● **EXERCISE INSTRUCTIONS**:
Use the news story on the Colts Neck deaths to answer these questions.
1. At which hotel did the five men meet?
2. In what month and year did that gathering take place?
3. Who found the bodies of Chalem and Lehmann?

● **SELECTED PASSAGE**:
One Punch, they're saying more nice things about you: "Authorities say they believe Lehmann was deeply involved in penny stock fraud at a New York brokerage, Patterson-Travis, although he was not a licensed broker or principal there."
The Star-Ledger Archive COPYRIGHT ¸ The Star-Ledger 1999 Date: 1999/11/28 Sunday Page: 001 Section: NEWS Edition: FINAL Size: 2183 words
A shady deal united 2 doomed promoters
Secrets slowly surface after Colts Neck deaths
By John T. Ward and Ted Sherman Star-Ledger Staff
The setting was as gilded and glittering as New York gets: the Plaza Hotel at the peak of the Christmas season. But the deal on the table was dross - a scheme based on penny stocks.
In short, five men were meeting to arrange for stock of dubious value to be used as collateral for a brokerage account.
Not quite two years later, two of the men were killed gangland-style, and a third found their bodies. At least one of the other two present at the meeting was at the murder scene earlier in the day.
Albert Alain Chalem and Maier S. Lehmann had never met before the December 1997 gathering.
On Oct. 25, Chalem and Lehmann were gunned down in a barrage of bullets in a Colts Neck mansion. Their bodies were found early the next morning by a stockbroker friend of Chalem's, Allen Conkling, who also had been at the meeting, according to sworn testimony to the Securities and Exchange Commission.

● **RAW DATA**:
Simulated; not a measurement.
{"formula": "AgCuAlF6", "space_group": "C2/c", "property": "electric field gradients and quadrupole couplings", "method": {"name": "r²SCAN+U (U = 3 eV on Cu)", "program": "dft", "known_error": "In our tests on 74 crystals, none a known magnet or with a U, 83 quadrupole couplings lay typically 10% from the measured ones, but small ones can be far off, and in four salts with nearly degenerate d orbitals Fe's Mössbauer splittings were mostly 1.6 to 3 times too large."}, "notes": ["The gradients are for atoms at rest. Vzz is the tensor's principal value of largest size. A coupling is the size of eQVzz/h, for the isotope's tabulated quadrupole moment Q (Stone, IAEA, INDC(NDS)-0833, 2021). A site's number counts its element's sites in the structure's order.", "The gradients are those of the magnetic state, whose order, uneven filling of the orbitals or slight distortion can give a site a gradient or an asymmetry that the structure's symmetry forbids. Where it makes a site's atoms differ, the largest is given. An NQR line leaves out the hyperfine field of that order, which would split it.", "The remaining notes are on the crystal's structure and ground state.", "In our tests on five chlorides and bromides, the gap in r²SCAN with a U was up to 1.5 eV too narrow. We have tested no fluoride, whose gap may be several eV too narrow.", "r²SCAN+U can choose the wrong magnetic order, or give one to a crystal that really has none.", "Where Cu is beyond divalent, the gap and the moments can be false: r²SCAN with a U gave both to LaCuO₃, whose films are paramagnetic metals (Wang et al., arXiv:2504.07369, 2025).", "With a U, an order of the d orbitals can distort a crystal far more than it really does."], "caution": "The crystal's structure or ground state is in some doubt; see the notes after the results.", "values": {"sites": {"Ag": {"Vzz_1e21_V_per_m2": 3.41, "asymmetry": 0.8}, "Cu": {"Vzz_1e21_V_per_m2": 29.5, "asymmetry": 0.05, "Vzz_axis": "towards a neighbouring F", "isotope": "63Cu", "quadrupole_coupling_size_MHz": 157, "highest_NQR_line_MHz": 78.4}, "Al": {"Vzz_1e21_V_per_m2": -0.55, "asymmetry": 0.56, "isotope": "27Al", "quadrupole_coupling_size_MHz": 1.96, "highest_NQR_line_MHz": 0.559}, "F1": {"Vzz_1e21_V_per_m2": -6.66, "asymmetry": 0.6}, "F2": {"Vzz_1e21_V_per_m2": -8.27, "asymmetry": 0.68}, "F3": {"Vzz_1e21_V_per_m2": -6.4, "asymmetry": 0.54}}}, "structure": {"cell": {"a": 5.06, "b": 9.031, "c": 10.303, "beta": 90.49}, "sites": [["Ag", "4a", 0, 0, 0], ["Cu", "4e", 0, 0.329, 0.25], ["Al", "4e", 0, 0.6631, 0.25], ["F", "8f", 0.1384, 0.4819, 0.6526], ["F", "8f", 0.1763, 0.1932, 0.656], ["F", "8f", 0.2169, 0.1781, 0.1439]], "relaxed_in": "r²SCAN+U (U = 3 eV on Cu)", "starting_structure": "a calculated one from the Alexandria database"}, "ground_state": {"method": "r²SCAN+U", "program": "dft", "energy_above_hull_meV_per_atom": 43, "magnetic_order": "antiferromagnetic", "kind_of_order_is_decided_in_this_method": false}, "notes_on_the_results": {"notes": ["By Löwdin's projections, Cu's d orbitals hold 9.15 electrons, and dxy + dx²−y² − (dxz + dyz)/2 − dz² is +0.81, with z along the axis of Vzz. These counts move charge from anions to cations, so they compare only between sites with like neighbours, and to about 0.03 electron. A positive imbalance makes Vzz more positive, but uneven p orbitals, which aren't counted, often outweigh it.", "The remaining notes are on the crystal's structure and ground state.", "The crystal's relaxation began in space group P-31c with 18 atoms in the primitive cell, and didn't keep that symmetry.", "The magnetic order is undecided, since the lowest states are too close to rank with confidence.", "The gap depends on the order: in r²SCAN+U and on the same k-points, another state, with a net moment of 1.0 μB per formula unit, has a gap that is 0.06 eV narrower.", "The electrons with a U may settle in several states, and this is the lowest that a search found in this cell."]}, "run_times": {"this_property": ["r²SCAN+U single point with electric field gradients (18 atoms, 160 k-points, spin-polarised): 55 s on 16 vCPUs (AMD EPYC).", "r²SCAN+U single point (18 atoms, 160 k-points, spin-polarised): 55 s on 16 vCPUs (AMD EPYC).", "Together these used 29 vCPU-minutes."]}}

● **YOUR SOLUTION**:
1. The Plaza Hotel.
2. December 1997.
3. Allen Conkling, a stockbroker friend of Chalem's.